**REQUIRED WORK**
Hunt through the lines below for the string "lattice" and copy each one that has it.

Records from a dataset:
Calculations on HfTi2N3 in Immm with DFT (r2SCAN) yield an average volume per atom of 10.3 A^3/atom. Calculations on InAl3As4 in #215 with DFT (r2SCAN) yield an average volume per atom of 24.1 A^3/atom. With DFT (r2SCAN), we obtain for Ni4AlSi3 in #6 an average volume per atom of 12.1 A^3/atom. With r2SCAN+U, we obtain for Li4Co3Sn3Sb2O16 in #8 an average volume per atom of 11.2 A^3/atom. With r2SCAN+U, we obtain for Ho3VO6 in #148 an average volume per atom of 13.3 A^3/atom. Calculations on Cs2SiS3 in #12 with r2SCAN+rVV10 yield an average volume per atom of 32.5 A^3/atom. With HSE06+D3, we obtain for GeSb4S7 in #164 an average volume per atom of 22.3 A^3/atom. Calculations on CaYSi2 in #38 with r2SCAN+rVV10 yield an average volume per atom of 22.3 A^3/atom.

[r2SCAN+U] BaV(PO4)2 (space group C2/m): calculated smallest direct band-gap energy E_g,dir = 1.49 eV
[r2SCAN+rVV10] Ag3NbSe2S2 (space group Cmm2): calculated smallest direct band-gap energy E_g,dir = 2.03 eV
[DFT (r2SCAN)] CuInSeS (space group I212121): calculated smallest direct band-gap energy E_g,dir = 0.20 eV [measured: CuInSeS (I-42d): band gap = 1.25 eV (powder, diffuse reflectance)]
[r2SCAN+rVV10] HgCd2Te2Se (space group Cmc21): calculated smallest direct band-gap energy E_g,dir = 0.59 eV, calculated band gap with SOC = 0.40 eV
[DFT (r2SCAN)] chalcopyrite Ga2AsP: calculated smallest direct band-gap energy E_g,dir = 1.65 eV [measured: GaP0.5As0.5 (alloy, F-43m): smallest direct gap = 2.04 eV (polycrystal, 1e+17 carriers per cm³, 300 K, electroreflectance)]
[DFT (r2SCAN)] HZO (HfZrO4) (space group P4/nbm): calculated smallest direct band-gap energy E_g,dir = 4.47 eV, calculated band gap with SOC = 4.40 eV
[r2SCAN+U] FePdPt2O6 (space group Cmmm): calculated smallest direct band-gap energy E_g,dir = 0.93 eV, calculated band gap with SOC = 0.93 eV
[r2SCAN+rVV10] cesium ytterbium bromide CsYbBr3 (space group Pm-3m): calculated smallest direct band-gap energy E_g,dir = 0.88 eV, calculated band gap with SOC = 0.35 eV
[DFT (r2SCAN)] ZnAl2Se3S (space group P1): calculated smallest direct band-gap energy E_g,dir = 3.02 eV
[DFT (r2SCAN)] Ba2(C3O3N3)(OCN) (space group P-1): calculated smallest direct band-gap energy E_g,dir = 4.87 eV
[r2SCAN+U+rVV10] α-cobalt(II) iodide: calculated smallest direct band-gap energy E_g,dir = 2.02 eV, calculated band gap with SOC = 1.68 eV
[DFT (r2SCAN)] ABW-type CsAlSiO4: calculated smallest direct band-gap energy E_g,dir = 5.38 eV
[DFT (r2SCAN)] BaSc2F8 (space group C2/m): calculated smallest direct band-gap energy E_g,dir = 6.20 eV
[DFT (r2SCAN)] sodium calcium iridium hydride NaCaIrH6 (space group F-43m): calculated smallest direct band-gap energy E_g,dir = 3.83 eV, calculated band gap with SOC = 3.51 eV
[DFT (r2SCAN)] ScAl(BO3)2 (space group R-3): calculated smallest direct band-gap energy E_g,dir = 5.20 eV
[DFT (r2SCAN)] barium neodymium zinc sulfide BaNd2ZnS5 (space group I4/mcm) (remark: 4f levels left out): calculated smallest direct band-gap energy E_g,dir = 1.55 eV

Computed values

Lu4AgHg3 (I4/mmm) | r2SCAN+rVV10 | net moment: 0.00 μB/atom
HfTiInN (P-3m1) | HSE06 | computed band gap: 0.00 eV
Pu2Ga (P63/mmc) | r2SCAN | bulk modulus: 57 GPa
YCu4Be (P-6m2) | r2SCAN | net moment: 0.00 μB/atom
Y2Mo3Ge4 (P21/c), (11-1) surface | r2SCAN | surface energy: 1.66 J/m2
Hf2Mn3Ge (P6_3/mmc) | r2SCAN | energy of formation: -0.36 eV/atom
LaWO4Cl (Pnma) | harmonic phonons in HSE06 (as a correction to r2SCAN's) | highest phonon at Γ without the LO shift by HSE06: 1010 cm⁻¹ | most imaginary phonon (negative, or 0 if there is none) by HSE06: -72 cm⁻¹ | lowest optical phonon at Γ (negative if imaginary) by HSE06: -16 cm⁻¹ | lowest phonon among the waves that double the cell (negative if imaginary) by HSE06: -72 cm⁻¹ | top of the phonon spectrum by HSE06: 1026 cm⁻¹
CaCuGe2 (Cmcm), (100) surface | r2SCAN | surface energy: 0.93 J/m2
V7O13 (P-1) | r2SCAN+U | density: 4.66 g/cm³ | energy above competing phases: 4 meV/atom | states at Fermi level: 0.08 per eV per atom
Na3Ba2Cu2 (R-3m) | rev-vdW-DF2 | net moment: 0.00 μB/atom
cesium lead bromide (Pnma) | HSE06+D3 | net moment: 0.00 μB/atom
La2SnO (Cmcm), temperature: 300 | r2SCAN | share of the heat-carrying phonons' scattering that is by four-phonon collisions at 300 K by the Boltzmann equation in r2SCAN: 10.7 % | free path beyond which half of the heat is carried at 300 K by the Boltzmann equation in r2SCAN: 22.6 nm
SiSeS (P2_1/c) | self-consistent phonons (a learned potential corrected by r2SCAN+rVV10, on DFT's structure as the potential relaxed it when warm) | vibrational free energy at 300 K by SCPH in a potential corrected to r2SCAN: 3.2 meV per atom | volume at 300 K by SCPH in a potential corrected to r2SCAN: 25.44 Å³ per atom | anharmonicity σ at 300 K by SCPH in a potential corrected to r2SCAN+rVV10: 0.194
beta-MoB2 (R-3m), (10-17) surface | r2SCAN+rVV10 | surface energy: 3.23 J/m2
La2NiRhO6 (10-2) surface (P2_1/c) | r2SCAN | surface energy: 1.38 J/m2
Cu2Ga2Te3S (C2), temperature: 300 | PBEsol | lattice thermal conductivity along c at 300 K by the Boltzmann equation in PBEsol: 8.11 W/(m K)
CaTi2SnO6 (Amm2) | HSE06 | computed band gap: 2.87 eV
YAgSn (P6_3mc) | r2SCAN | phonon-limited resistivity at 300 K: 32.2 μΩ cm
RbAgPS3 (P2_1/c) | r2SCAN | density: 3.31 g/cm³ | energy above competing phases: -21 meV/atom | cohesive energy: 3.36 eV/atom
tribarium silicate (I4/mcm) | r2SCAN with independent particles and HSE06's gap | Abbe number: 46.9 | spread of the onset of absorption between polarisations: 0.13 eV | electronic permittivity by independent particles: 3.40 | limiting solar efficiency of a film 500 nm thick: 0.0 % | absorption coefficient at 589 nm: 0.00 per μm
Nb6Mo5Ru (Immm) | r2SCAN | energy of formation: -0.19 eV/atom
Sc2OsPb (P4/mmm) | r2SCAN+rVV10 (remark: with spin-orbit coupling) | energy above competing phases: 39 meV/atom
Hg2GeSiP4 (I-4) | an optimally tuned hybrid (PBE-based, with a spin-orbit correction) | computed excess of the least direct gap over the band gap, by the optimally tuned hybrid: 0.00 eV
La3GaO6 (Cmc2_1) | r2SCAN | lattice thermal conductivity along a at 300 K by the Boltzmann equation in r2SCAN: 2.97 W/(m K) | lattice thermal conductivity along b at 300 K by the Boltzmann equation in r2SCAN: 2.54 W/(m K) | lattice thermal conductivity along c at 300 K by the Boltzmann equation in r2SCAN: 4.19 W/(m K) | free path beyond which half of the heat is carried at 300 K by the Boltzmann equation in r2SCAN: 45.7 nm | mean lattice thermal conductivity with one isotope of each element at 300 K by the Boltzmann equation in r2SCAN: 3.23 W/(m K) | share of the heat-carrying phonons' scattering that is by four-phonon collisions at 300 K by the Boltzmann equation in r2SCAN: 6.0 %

**TASK ANSWER**
Cu2Ga2Te3S (C2), temperature: 300 | PBEsol | lattice thermal conductivity along c at 300 K by the Boltzmann equation in PBEsol: 8.11 W/(m K)
La3GaO6 (Cmc2_1) | r2SCAN | lattice thermal conductivity along a at 300 K by the Boltzmann equation in r2SCAN: 2.97 W/(m K) | lattice thermal conductivity along b at 300 K by the Boltzmann equation in r2SCAN: 2.54 W/(m K) | lattice thermal conductivity along c at 300 K by the Boltzmann equation in r2SCAN: 4.19 W/(m K) | free path beyond which half of the heat is carried at 300 K by the Boltzmann equation in r2SCAN: 45.7 nm | mean lattice thermal conductivity with one isotope of each element at 300 K by the Boltzmann equation in r2SCAN: 3.23 W/(m K) | share of the heat-carrying phonons' scattering that is by four-phonon collisions at 300 K by the Boltzmann equation in r2SCAN: 6.0 %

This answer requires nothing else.